• [Task statement] Only the stretch of the listing below that runs from the line with "62.2 | 45.0 |" through the line with "When MnCm2O4 (I4/mmm)" is to be printed, exactly and with both ends.

• [Dataset records]

####

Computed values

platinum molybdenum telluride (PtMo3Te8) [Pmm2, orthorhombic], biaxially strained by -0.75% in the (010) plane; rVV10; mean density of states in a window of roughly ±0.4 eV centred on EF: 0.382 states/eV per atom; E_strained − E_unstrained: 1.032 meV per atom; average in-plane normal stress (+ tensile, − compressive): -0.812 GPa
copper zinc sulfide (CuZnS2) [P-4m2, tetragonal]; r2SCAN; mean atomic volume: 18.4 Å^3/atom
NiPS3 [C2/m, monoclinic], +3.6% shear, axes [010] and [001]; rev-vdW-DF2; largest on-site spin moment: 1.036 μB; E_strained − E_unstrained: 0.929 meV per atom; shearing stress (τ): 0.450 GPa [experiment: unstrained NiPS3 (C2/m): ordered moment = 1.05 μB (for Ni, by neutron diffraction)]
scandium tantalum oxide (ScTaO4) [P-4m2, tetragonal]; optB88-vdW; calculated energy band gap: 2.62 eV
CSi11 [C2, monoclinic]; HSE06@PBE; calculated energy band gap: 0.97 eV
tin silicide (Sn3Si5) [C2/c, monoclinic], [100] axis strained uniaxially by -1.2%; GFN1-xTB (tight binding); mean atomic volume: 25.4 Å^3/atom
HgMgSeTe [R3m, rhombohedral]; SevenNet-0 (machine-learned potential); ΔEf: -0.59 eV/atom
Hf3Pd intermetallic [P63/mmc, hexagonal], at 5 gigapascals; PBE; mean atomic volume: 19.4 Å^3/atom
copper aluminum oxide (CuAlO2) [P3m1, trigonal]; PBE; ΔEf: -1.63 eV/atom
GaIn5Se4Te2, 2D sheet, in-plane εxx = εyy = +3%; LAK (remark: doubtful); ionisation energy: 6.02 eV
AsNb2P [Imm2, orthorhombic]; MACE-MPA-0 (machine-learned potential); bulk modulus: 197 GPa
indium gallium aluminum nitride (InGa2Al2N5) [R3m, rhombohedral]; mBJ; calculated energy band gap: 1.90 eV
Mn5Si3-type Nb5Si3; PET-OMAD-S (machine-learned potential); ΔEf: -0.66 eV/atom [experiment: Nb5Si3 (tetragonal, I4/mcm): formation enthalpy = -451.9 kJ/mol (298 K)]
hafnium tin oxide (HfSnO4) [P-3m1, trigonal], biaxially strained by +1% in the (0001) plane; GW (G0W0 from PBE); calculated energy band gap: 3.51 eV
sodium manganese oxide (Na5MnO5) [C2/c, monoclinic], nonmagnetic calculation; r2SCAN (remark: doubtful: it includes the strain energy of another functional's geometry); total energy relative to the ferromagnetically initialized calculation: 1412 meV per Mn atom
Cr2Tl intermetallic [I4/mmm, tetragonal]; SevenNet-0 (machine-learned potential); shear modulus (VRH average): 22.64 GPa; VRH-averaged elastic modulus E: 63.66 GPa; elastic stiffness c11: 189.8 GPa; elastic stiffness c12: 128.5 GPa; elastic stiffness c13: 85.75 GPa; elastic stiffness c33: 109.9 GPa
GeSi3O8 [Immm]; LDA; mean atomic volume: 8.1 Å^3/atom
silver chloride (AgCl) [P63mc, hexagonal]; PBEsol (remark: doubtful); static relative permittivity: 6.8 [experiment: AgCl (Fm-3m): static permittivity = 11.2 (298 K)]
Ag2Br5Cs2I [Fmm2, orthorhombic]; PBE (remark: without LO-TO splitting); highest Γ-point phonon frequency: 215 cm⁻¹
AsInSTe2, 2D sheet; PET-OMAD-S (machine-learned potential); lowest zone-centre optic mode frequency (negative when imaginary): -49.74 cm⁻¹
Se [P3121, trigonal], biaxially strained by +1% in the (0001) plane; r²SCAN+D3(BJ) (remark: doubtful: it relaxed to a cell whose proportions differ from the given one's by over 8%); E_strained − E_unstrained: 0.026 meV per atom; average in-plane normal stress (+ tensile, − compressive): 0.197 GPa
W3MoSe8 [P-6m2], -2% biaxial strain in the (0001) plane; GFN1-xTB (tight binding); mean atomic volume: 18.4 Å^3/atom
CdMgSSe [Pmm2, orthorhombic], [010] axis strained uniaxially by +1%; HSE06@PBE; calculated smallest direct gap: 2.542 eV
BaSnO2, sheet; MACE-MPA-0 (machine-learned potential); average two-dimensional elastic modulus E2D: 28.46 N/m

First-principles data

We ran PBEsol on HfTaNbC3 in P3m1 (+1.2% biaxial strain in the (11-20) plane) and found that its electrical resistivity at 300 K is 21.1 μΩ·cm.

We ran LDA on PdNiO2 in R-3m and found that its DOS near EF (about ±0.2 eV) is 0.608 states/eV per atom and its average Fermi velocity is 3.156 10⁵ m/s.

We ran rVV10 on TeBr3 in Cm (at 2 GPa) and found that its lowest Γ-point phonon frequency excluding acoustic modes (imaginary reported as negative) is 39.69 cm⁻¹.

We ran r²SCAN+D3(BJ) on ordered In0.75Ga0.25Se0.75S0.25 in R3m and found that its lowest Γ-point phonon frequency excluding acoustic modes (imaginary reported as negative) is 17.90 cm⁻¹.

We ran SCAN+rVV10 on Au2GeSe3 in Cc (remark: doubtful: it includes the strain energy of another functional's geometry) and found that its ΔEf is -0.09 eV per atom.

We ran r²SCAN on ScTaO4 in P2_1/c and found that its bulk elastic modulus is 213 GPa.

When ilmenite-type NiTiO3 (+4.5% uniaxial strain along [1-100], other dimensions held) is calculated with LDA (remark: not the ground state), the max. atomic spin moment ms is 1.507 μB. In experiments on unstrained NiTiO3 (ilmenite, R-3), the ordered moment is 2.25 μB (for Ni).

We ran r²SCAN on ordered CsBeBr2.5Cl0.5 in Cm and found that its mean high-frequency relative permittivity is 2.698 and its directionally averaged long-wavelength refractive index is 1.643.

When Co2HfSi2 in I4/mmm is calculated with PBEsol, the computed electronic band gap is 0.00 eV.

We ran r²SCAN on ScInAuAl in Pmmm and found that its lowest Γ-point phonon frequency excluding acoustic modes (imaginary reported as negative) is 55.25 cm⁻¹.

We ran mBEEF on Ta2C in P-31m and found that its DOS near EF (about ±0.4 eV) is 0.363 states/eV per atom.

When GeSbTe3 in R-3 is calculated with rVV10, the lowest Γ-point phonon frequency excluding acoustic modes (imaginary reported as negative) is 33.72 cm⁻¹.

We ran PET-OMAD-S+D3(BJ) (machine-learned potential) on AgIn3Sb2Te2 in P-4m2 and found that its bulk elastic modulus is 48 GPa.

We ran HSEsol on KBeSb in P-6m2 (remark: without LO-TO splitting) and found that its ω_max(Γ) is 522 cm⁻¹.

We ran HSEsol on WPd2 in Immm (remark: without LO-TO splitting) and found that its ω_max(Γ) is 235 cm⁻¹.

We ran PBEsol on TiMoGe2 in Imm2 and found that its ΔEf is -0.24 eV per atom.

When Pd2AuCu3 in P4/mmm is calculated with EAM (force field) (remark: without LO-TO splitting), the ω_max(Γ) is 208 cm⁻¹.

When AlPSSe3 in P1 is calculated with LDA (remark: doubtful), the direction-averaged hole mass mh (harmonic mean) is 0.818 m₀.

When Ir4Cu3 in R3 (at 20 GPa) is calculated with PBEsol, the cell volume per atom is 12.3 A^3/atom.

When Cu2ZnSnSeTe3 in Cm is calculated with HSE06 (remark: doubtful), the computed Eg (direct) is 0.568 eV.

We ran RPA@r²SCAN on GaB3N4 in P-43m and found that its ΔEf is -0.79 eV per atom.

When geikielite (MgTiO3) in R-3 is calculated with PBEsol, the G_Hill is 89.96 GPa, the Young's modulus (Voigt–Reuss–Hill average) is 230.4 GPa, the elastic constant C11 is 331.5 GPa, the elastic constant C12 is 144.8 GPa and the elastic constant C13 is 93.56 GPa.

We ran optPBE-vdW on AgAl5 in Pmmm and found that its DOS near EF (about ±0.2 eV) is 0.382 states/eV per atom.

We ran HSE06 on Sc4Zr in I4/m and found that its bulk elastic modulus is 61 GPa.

####

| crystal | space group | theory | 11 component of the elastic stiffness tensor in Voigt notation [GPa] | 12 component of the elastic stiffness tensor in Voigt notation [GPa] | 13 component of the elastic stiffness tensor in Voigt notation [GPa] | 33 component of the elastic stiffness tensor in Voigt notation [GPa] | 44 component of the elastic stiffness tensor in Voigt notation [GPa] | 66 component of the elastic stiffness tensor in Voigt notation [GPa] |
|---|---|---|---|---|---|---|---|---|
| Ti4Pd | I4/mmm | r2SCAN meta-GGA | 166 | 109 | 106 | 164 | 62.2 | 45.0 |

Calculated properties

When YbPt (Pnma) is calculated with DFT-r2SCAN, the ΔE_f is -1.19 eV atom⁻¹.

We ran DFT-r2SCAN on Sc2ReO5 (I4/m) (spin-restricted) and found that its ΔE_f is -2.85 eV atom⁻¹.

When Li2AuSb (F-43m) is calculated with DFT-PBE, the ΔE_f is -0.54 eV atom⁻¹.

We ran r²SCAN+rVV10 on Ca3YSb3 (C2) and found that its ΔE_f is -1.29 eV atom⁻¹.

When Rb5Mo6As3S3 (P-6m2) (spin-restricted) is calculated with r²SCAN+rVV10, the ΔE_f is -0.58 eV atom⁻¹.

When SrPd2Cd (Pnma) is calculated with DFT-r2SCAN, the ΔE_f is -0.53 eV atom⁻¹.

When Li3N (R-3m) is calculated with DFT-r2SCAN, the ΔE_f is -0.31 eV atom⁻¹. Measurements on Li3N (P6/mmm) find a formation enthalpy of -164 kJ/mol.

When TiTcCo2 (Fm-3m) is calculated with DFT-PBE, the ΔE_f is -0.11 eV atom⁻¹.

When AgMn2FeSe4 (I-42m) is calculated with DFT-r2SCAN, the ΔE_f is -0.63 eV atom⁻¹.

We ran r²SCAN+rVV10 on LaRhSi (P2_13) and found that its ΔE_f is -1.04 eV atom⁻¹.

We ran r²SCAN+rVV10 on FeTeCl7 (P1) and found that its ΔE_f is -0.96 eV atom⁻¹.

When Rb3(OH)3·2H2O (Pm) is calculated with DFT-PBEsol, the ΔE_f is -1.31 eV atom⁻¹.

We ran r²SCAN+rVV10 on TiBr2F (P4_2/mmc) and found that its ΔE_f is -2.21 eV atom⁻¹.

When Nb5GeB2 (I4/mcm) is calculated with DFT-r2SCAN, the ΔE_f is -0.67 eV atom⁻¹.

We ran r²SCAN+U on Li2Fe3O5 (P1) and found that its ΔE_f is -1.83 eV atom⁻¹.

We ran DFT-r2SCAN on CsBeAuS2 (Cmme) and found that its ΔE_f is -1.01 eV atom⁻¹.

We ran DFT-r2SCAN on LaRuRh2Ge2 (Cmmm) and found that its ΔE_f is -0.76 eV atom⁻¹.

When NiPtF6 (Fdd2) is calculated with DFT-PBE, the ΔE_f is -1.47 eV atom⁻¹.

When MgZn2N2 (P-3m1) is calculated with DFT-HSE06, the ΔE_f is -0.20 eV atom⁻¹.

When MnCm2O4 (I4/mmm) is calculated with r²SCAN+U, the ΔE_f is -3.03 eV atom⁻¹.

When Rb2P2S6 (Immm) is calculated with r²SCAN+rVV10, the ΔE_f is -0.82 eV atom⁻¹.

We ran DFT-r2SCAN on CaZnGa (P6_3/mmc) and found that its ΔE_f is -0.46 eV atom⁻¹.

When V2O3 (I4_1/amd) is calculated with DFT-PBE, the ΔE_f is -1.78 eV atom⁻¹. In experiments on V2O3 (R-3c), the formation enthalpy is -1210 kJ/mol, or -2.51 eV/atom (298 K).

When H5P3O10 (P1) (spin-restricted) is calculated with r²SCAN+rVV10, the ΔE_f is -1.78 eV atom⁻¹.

####

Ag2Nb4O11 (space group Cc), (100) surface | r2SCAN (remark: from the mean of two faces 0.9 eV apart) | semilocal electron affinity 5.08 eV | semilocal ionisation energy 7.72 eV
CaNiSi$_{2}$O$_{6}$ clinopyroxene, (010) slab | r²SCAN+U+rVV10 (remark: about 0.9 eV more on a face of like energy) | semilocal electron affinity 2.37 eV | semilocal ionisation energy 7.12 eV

####

• [Solution]
| Ti4Pd | I4/mmm | r2SCAN meta-GGA | 166 | 109 | 106 | 164 | 62.2 | 45.0 |

Calculated properties

When YbPt (Pnma) is calculated with DFT-r2SCAN, the ΔE_f is -1.19 eV atom⁻¹.

We ran DFT-r2SCAN on Sc2ReO5 (I4/m) (spin-restricted) and found that its ΔE_f is -2.85 eV atom⁻¹.

When Li2AuSb (F-43m) is calculated with DFT-PBE, the ΔE_f is -0.54 eV atom⁻¹.

We ran r²SCAN+rVV10 on Ca3YSb3 (C2) and found that its ΔE_f is -1.29 eV atom⁻¹.

When Rb5Mo6As3S3 (P-6m2) (spin-restricted) is calculated with r²SCAN+rVV10, the ΔE_f is -0.58 eV atom⁻¹.

When SrPd2Cd (Pnma) is calculated with DFT-r2SCAN, the ΔE_f is -0.53 eV atom⁻¹.

When Li3N (R-3m) is calculated with DFT-r2SCAN, the ΔE_f is -0.31 eV atom⁻¹. Measurements on Li3N (P6/mmm) find a formation enthalpy of -164 kJ/mol.

When TiTcCo2 (Fm-3m) is calculated with DFT-PBE, the ΔE_f is -0.11 eV atom⁻¹.

When AgMn2FeSe4 (I-42m) is calculated with DFT-r2SCAN, the ΔE_f is -0.63 eV atom⁻¹.

We ran r²SCAN+rVV10 on LaRhSi (P2_13) and found that its ΔE_f is -1.04 eV atom⁻¹.

We ran r²SCAN+rVV10 on FeTeCl7 (P1) and found that its ΔE_f is -0.96 eV atom⁻¹.

When Rb3(OH)3·2H2O (Pm) is calculated with DFT-PBEsol, the ΔE_f is -1.31 eV atom⁻¹.

We ran r²SCAN+rVV10 on TiBr2F (P4_2/mmc) and found that its ΔE_f is -2.21 eV atom⁻¹.

When Nb5GeB2 (I4/mcm) is calculated with DFT-r2SCAN, the ΔE_f is -0.67 eV atom⁻¹.

We ran r²SCAN+U on Li2Fe3O5 (P1) and found that its ΔE_f is -1.83 eV atom⁻¹.

We ran DFT-r2SCAN on CsBeAuS2 (Cmme) and found that its ΔE_f is -1.01 eV atom⁻¹.

We ran DFT-r2SCAN on LaRuRh2Ge2 (Cmmm) and found that its ΔE_f is -0.76 eV atom⁻¹.

When NiPtF6 (Fdd2) is calculated with DFT-PBE, the ΔE_f is -1.47 eV atom⁻¹.

When MgZn2N2 (P-3m1) is calculated with DFT-HSE06, the ΔE_f is -0.20 eV atom⁻¹.

When MnCm2O4 (I4/mmm) is calculated with r²SCAN+U, the ΔE_f is -3.03 eV atom⁻¹.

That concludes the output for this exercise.